» WHAT NEEDS TO BE DONE: According to the guide on contributing to transformers, what should contributors be mindful to respect, whichever way they choose to contribute?

BEGIN EXERCISE PASSAGE

How to contribute to transformers?
Everyone is welcome to contribute, and we value everybody’s contribution. Code is thus not the only way to help the community. Answering questions, helping others, reaching out and improving the documentations are immensely valuable to the community.
It also helps us if you spread the word: reference the library from blog posts on the awesome projects it made possible, shout out on Twitter every time it has helped you, or simply star the repo to say “thank you”.
Whichever way you choose to contribute, please be mindful to respect our code of conduct.
You can contribute in so many ways!
There are 4 ways you can contribute to transformers:
- Fixing outstanding issues with the existing code;
- Implementing new models;
- Contributing to the examples or to the documentation;
- Submitting issues related to bugs or desired new features.

END EXERCISE PASSAGE
BEGIN RECORDED DATA

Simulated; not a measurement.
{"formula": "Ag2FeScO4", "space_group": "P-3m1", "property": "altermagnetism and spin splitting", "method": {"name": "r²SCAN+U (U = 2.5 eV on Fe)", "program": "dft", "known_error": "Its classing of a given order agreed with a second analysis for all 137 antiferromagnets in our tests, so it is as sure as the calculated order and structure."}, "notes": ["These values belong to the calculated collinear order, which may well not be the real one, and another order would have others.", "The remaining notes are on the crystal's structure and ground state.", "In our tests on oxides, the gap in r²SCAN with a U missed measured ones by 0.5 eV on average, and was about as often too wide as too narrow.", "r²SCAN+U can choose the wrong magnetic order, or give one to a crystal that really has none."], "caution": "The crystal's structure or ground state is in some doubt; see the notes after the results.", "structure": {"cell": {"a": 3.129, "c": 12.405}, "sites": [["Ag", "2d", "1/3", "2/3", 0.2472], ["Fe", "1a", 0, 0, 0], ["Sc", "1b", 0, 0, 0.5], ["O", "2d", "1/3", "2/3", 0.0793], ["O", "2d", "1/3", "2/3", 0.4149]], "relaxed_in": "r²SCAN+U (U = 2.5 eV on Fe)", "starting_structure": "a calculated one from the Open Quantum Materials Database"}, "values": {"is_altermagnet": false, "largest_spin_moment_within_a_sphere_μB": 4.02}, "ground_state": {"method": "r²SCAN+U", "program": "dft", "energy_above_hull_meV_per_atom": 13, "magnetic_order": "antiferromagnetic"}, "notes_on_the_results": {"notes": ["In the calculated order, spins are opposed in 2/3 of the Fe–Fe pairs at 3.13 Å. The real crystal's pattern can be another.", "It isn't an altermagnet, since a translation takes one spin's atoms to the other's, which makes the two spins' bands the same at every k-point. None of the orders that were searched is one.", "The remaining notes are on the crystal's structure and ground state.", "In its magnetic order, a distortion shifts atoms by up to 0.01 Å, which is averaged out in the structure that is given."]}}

END RECORDED DATA

» REPLY TO THE TASK: The code of conduct.